Its ambitious themes start to come into view as Timmy begins preparing for his bar mitzvah. One day, he arrives home with complicated questions about the story of Joseph. Should you forgive someone even if you don’t feel like it? And what about terrorists who blow up office buildings? Should we extract an eye for an eye? Maybe these dilemmas are moot, as one character suggests: “In the end, China will take over and none of this will matter.”

Placing his characters in the post-9/11 landscape only serves to make them more alienated and anxious than they were in 1998. While Solondz doesn’t answer the questions he raises about the world at large, he does create an affecting portrait of the wars being waged closer to home. Each of the three sisters grapples with the notion of forgiveness. Both Trish and Helen would rather forget than try to make peace, while the hyper-sensitive Joy receives numerous visits from literal ghosts of lovers past and remains conflicted about whether she can truly turn the other cheek.

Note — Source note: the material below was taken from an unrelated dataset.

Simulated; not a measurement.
{"formula": "C10H10Cl6N2Pt", "space_group": "Ibam", "property": "relaxed structure and formation energy", "method": {"name": "r²SCAN+rVV10", "program": "dft", "known_error": "On molecular and organic crystals with hydrogen in our tests, none with a Hubbard U, it put 14 formation energies 0.1 eV per atom below their measured enthalpies, and made volumes 5% too small, on average. Its competing phases and elements may have used any of our builds. Put on one zero, their energies agreed within 0.13 meV per atom in nine of ten, but about one magnetic run in fifty ended in another state."}, "notes": ["The values with spin–orbit coupling rest on a further run, with no atom moved. All the others leave it out.", "The hull is built from a list of measured and predicted phases of these elements, in the same method. Most of those were relaxed by a learned potential and then loosely by DFT, which in a few left the potential's cell as it was.", "In our tests the cohesive energies of 22 transition metals missed by 0.4 eV per atom on average, and a compound carries its elements' errors in proportion.", "The formation energy leaves out zero-point energy, which matters with so much hydrogen, and in our tests those of compounds rich in N–H bonds lay 0.06 to 0.19 eV per atom below their measured enthalpies.", "The cohesive energy is relative to free atoms, and not to free molecules.", "An organic compound can lie far above the hull and still keep, since its bonds change only over high barriers.", "The groups are judged by their atoms' distances, and leave out bonds to metals.", "A label such as H1 counts that element's sites, in the structure's order.", "The formation energy is relative to N₂ molecules, H₂ molecules, fcc Pt, graphite and Cl₂ molecules.", "Our list of phases has no other structure of this formula, so none was compared."], "caution": "Some of these results are doubtful; see the notes after them.", "values": {"formation_energy_eV_per_atom": -0.292, "energy_above_hull_meV_per_atom": 173, "cohesive_energy_eV_per_atom": 4.57, "band_gap_eV": 1.87, "gap_is_direct": false, "least_direct_gap_eV": 1.89, "density_g_per_cm3": 2.63, "volume_Å3_per_atom": 12.31, "magnetic_order": "none", "formation_energy_with_spin_orbit_eV_per_atom": -0.294, "band_gap_with_spin_orbit_eV": 1.81, "least_direct_gap_with_spin_orbit_eV": 1.83, "covalent_groups_of_non_metals_per_formula_unit": {"C10H10N2": 1}, "dimensions_of_bonding": 0, "is_polar": false, "nearest_neighbours_Å": {"N–H": 1.02, "H–C": 1.08, "C–C": 1.38, "Pt–Cl": 2.33}, "neighbours": {"N": "1 H at 1.02 Å and 2 C at 1.34 Å (C–N–C 123°)", "H1": "1 N at 1.02 Å, facing 2 Cl at 2.44 Å (N–H···Cl 141°)", "H2 and H3": "1 C at 1.08 Å", "Pt": "6 Cl at 2.33 Å [PtCl₆ octahedron]", "C1": "3 C (2 at 1.40 and 1 at 1.47 Å)", "C2": "1 H at 1.08 Å, 1 N at 1.34 Å and 1 C at 1.38 Å (N–C–C 119°)", "C3": "1 H at 1.08 Å and 2 C at 1.38 and 1.40 Å (C–C–C 119°)", "Cl1, Cl2 and Cl3": "1 Pt at 2.33 Å"}, "lowest_mixture_of_other_formulas": [{"formula": "(NH4)2PtCl6", "space_group": "P2_1/c", "share_of_atoms": 0.586, "formation_energy_eV_per_atom": -0.754, "structure_is_by_analogy": true}, {"formula": "C", "share_of_atoms": 0.328}, {"formula": "CH4", "space_group": "I-43m", "share_of_atoms": 0.086, "formation_energy_eV_per_atom": -0.258, "structure_is_from": "the Materials Project"}], "energy_above_that_mixture_meV_per_atom": 173}, "structure": {"cell": {"a": 7.254, "b": 12.771, "c": 15.419}, "sites": [["N", "8g", 0, 0.2295, 0.25], ["H", "8g", 0, 0.1493, 0.25], ["H", "16k", 0.0967, 0.2309, 0.1234], ["H", "16k", 0.1012, 0.427, 0.118], ["Pt", "4c", 0, 0, 0], ["C", "8g", 0, 0.4424, 0.25], ["C", "16k", 0.0554, 0.2793, 0.1777], ["C", "16k", 0.0552, 0.3872, 0.1761], ["Cl", "8h", 0, 0, 0.151], ["Cl", "8j", 0.1522, 0.8389, 0], ["Cl", "8j", 0.2185, 0.5871, 0]], "relaxed_in": "r²SCAN+rVV10", "before_relaxation": {"source": "a measured one from the Crystallography Open Database", "space_group": "Ibam", "cell": {"a": 7.476, "b": 12.837, "c": 15.362}, "sites": [["N", "8g", 0, 0.2298, 0.25], ["H", "8g", 0, 0.1628, 0.25], ["H", "16k", 0.0931, 0.2415, 0.1301], ["H", "16k", 0.0934, 0.4225, 0.1268], ["Pt", "4c", 0, 0, 0], ["C", "8g", 0, 0.4426, 0.25], ["C", "16k", 0.0553, 0.2793, 0.1784], ["C", "16k", 0.056, 0.3872, 0.1764], ["Cl", "8h", 0, 0, 0.1509], ["Cl", "8j", 0.1485, 0.8408, 0], ["Cl", "8j", 0.2277, 0.5867, 0]]}}, "measured": ["Measured at 173 K: a = 7.476 Å, b = 12.837 Å and c = 15.362 Å (Dolling et al., Chemical Communications, 2001; COD 7114912). The relaxed volume is 3.1% smaller. In the measured cell, the relaxed fractional coordinates put every atom but H within 0.07 Å of its measured place, and every H within 0.18 Å. A measured place of H is often rough, above all where it was found with X-rays, which hardly see H and put it too near the atom that it is bonded to."], "notes_on_the_results": {"notes": ["DFT reaches this structure both by itself and after a learned potential has taken the relaxation's first steps. No distortion of lower symmetry was looked for, except any that an order of spins or orbitals brings, so the crystal may be unstable against one.", "The strongest bonds, judged by their lengths, form separate C₁₀H₁₀N₂ and PtCl₆ groups, and the shortest contact between those is H–Cl at 2.44 Å. Between atoms other than H it is Cl–Cl at 3.05 Å.", "No moments survive from a start with parallel spins.", "The band gap is indirect, from a point near k = (0.56, 0, 0) to Γ. The least direct gap lies at a point near k = (0.42, 0, 0). Here k is in the reciprocal axes of the conventional cell.", "In our tests on crystals of molecules, so narrow a gap in r²SCAN+rVV10 was typically 25 to 40% narrower than HSE06's."]}, "run_times": {"relaxation_and_ground_state": ["The learned potential PET-MAD, first guess at the structure, which DFT may not use (58 atoms): 20 s on 4 vCPUs (Intel Xeon).", "r²SCAN+rVV10 single point, 3 runs (58 atoms): from 11 s (16 k-points) to 32 s (3×3×3 k-mesh, spin-polarised) on 16 vCPUs (Intel Xeon), summing to 75 s.", "r²SCAN+rVV10 relaxation, 4 runs (58 atoms): from 21 s (72 k-points, 2 steps) to 40 s (24 k-points, 5 steps) on 16 vCPUs (Intel Xeon), summing to 2.2 min.", "r²SCAN+rVV10 single point with band energies, 3 runs (58 atoms, 24 k-points): from 17 s (bands at 29 k-points) to 36 s (bands at 30 k-points) on 16 vCPUs (Intel Xeon), summing to 75 s.", "r²SCAN+rVV10+SOC single point with band energies (58 atoms, 16 k-points, bands at 12 k-points): 43 s on 16 vCPUs (Intel Xeon).", "Together these used 88 vCPU-minutes."]}}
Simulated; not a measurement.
{"formula": "CaPtH2F8", "space_group": "C2/m", "property": "refractive index and optical absorption", "method": {"name": "r²SCAN+rVV10 by independent particles, moved to HSE06's gap, without excitons, local fields, phonons or spin–orbit coupling", "program": "dft", "known_error": "In our tests on 54 crystals with direct gaps over 1.2 eV, it missed the refractive index measured below the gap by 3% on average, while Abbe numbers were about a quarter too high, and absorption near the edge was often only half the measured."}, "notes": ["Local fields would lower the index and the absorption most for light polarised perpendicular to its chains. If p, d or f levels of Pt form a band edge, spin–orbit coupling mixes them, which can brighten a weak or forbidden transition, though not one that parity forbids, and can shrink the spread between polarisations.", "If this gap lies between the filled and the empty d levels of Pt, excitations within that shell can absorb light far below it.", "The onsets share the error of HSE06's gap. We have no test on such crystals, and in our tests on nine compounds of Pd, Pt or Ir without moments, none an oxide, fluoride or chloride, HSE06 missed the measured gap by 0.3 eV on average, either way.", "Coordinates of k are in the reciprocal axes of the conventional cell.", "The remaining notes are on the crystal's structure and ground state.", "In our tests on compounds of Rh, Ir, Pd, Pt or Au with oxygen or a halogen, the gap in r²SCAN+rVV10 was typically 30 to 50% narrower than HSE06's, which may itself be too wide.", "With spin–orbit coupling a gap in r²SCAN+rVV10 is usually too narrow, so it needn't be nearer the real one than the gap without."], "caution": "Some of these results are doubtful; see the notes after them.", "structure": {"cell": {"a": 8.139, "b": 5.52, "c": 6.693, "beta": 94.42}, "sites": [["Ca", "2a", 0, 0, 0], ["Pt", "2c", 0, 0, 0.5], ["H", "4i", 0.2765, 0, 0.7686], ["F", "4i", 0.2377, 0, 0.5576], ["F", "4i", 0.2754, 0, 0.9174], ["F", "8j", 0.0103, 0.2312, 0.2817]], "relaxed_in": "r²SCAN+rVV10", "starting_structure": "a calculated one from the Alexandria database"}, "values": {"refractive_index_at_long_wavelengths": 1.54, "electronic_permittivity": 2.37, "refractive_index_at_589_nm": 1.55, "refractive_index_at_589_nm_by_polarisation": {"along b": 1.51, "at 6° from a": 1.54, "nearly perpendicular to the ab plane": 1.61}, "birefringence_at_long_wavelengths": 0.102, "birefringence_at_589_nm": 0.106, "abbe_number": 53, "onset_of_direct_absorption_at_1_per_μm_eV": 5.32, "onset_above_band_gap_eV": 0.5, "onset_of_direct_absorption_at_10_per_μm_eV": 7.38, "direct_absorption_at_589_nm_per_μm": 0, "efficiency_of_an_ideal_solar_cell_0.5_μm_thick_by_direct_absorption_percent": 0.0}, "ground_state": {"method": "r²SCAN+rVV10", "program": "dft", "energy_above_hull_meV_per_atom": 56, "magnetic_order": "none"}, "notes_on_the_results": {"notes": ["Every transition is moved up by 1.71 eV, which makes the least direct gap 4.95 eV, as in HSE06. The band gap in HSE06 is 4.82 eV, and without phonons nothing is absorbed between the two.", "The transition across r²SCAN+rVV10's least direct gap, at the zone-boundary point k = (1, 0, 0), is forbidden or nearly so: its Kane energy 2|p|²/m is under 0.01 eV. No transition at that point up to 3.0 eV higher has a mean Kane energy of 1 eV.", "Direct absorption that is under 1 per μm, but can still matter in a thick piece, begins at the least direct gap of 4.95 eV.", "Some polarisation reaches 1 per μm at 5.29 eV, and each has done so by 6.98 eV. But they don't all reach it at once until 7.16 eV.", "Up to 12 eV, the mean ε₂, smoothed by 0.1 eV, has peaks of 0.12 at 5.4 eV, 3.8 at 7.8 eV and 6.7 at 9.2 eV.", "Spin–orbit coupling, which is left out, narrows the least direct gap by 0.23 eV, and may move the onsets by as much."]}, "run_times": {"this_property": ["HSE06 single point with band energies (12 atoms, 36 k-points, bands at 6 k-points): 11 s on 16 vCPUs (Intel Xeon).", "r²SCAN+rVV10 single point with independent-particle optics (12 atoms, 120 k-points, 60-point k-mesh for the optics, 87 bands, k·p interpolation between the k-points): 72 s on 4 vCPUs (Intel Xeon).", "r²SCAN+rVV10 single point with independent-particle optics (12 atoms, 120 k-points, 1 k-point for the optics, 29 empty bands): 33 s on 4 vCPUs (Intel Xeon).", "Together these used 9.9 vCPU-minutes."]}}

Cinematographer Ed Lachman finds the perfect way to express all of this visually, bathing the characters in amber Florida light for brief instants, before trapping them once more inside the white, airless interiors where they actually live. There’s a surreal scene — one of the film’s best — in which Joy drifts, barefoot, through a moonlit strip-mall parking lot. It’s a ghostly image and a great metaphor for the film’s haunted characters, who are in perpetual limbo, trying to move forward while dragging the baggage of their past. Bill sums it up best when he muses: “Nothing works. It just goes on forever.”

This is tricky material, and Life During Wartime is the kind of movie you admire more than you actually enjoy. I don’t intend this as a slight, merely a warning: Life During Wartime is a comedy, but one with serious, melancholy undertones, and no quick punchlines or easy answers.

In the midst of one of the film’s broadest, most comedic scenes, the self-indulgent, sobbing Helen cries out, “I’m only human!” She’s horrible, but she’s also got a point, and Solondz’s achievement lies in how his film always straddles those two interpretations and dares the audience to accept that both could be equally true.

Life During Wartime opens Aug. 27.

Lee Ferguson writes about the arts for CBC News.